The beautiful thing that was really cool was seeing audiences at the New York Film Festival. I really thought that the audiences for “Compensation” were going to be mostly like gray haired folks like me or something. But it wasn’t. There were twenty-somethings or thirty-somethings in the audience. I think it’s just this hunger or desire to see something different, something more original that you don’t get unfortunately, for better or for worse, by so many superhero movies or the way everything has to be derivative IP of something that we’ve already seen before. So I think seeing these films now lets the audience know that there’s the possibility for different voices and different kinds of images that we’re not seeing right now. Even in alternative, independent filmmaking, I don’t think you get to see the kinds of things that we were doing for the most part.
And if they are, they’re still being neglected. Earlier, you mentioned that the lineage was being passed on to the next generation of filmmakers. What would you like to tell them?
Please form a community of people who will support you. That’s really critical. It can be your birth family, but it could be your chosen family or friends or just colleagues. Because it’s so hard to do this work, you need people around you who can offer you support in any way possible. Your relatives can cook food for the crew when you’re shooting. Or, if you’ve got a wealthy relative, they might be able to loan you some money so you can make your film. Or you can do crowdfunding-type efforts. But I think it’s important for people to realize that they need to have a community around them.
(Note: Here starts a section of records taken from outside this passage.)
DFT (r2SCAN) predicts that W3Al8 in C2/m (no spin) has a volume of 15.2 Å³ per atom. r²SCAN+rVV10 predicts that Ba₃(BO₃)As in P6₃/mmc, hexagonal has a volume of 22.7 Å³ per atom. As measured, it has a volume of 22.50 Å³/atom (diffraction). DFT (r2SCAN) gives Mn₆Zn₂CN in P4/mmm, tetragonal a volume of 12.5 Å³ per atom. DFT (r2SCAN) predicts that MgHfB₄ in Immm, orthorhombic has a volume of 9.8 Å³ per atom. DFT (r2SCAN) gives Ti₂S in Pnnm, orthorhombic a volume of 14.6 Å³ per atom. Measurements on it find a volume of 14.72 Å³/atom (diffraction). r²SCAN+rVV10 gives Bi₅Se₈ in F-43m, cubic a volume of 33.0 Å³ per atom. r²SCAN+rVV10 gives Hg₂TeO₅ in Pna2₁, orthorhombic a volume of 13.4 Å³ per atom. Experimentally, it has a volume of 13.42 Å³/atom (diffraction). DFT (PBEsol) gives Y₂HfN₂ in R-3m, rhombohedral a volume of 16.2 Å³ per atom. DFT (r2SCAN) gives PTeO₅ in Pnma, orthorhombic a volume of 13.0 Å³ per atom. DFT (r2SCAN) gives CaLaCoNbO₆ in Pc, monoclinic a volume of 12.3 Å³ per atom. r²SCAN+rVV10 gives MgSnP2 in I-42d a volume of 24.8 Å³ per atom. DFT (r2SCAN) predicts that Y₃Pd₂In₃ in P-62m, hexagonal has a volume of 23.4 Å³ per atom.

Calculated properties

Formula & Symmetry & Functional & Average volume per atom [Å³ per atom] \\
\hline
MgHg$_3$ZnTe$_5$ & Cm & SevenNet-l3i5 (machine-learned potential) & 34.9 \\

Simulation summary

According to r²SCAN, K4Pt3O8 [R-3m] has an average volume per atom of 14 A^3/atom. According to r²SCAN, Ag3Al [Pm-3m] has an average volume per atom of 17 A^3/atom. According to r²SCAN, Ca2Pt2Zn [Immm] has an average volume per atom of 21 A^3/atom. At the r²SCAN level, CuHfNS [R-3m] shows an average volume per atom of 14 A^3/atom. According to PBE, Mn2Fe3ZnGe2 [R3m] has an average volume per atom of 12 A^3/atom. According to r2SCAN+U, La2CrO4 [I4/m] has an average volume per atom of 17 A^3/atom. According to r²SCAN, RbMnCrTe2 [I-4m2] has an average volume per atom of 30 A^3/atom. At the r²SCAN level, Ra2SbSe [C2/m] shows an average volume per atom of 42 A^3/atom. According to PBE, LiSr2MnH6 [Fm-3m] has an average volume per atom of 11 A^3/atom. At the r²SCAN level, Ac2CuO4 [I4/mmm] shows an average volume per atom of 16 A^3/atom. At the r²SCAN level, Zr6CuSn [Fm-3m] shows an average volume per atom of 21 A^3/atom. At the r2SCAN+D4 level, POCl3 [Pnma] shows an average volume per atom of 24 A^3/atom. According to r²SCAN, Ba2Mn3FeAs4 [Pmma] has an average volume per atom of 23 A^3/atom. At the r²SCAN level, alpha-CsHF2 [I4/mcm] shows an average volume per atom of 18 A^3/atom. According to r²SCAN, SrNiCuGe2 [I-4m2] has an average volume per atom of 18 A^3/atom. At the r²SCAN level, La2Fe2Ga2C [C2/m] shows an average volume per atom of 19 A^3/atom. According to r²SCAN, Na2RuO4 [P-62m] has an average volume per atom of 13 A^3/atom. As measured, Na2RuO4 (P21/c) has a volume of 12.77 Å³/atom (293 K, diffraction). According to r²SCAN, CoFe2Se4 [Cmcm] has an average volume per atom of 24 A^3/atom. According to PBE, MnFe2S4 [I-4] has an average volume per atom of 21 A^3/atom. According to HSEsol, MgAl2Se4 [R3m] has an average volume per atom of 23 A^3/atom. At the r²SCAN level, CaCdSn [F-43m] shows an average volume per atom of 29 A^3/atom. According to r2SCAN+rVV10, La2FeO2Cl4 [P-4m2] has an average volume per atom of 21 A^3/atom. At the r2SCAN+rVV10 level, Th5As6Br2 [C2] shows an average volume per atom of 27 A^3/atom. According to r²SCAN, Ca2MnCuSi2 [Pccm] has an average volume per atom of 20 A^3/atom.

The other thing I’m just begging my students and younger filmmakers to do is to watch films as they were meant to be seen in the theater so you can see them big and not on your phone. I fail students who tell me they watched “Daughters of the Dust” on their cell phone.
No, that’s not right.
Julie Dash really did not make that film for you to watch it on a cellphone. I know some films feel like they are okay to watch on a cellphone, but that’s not one of them.
Definitely not.
I think the biggest issue or concern for me is that people need to see as much world cinema and as much alternative, independent cinema as possible, and go to film festivals, so you can keep seeing new works. I’m always excited and inspired when I see other people do great work and what the possibilities are. I haven’t been able to make that many films, but what I have been able to make, I’m really proud of those, and I want more people to be able to experience the works as much as possible. When we were in film school, we had opportunities to see this stuff because we had to watch them in class. But I think it’s important for your development and your growth as a filmmaker to continue that education after you’re out of the film school environment.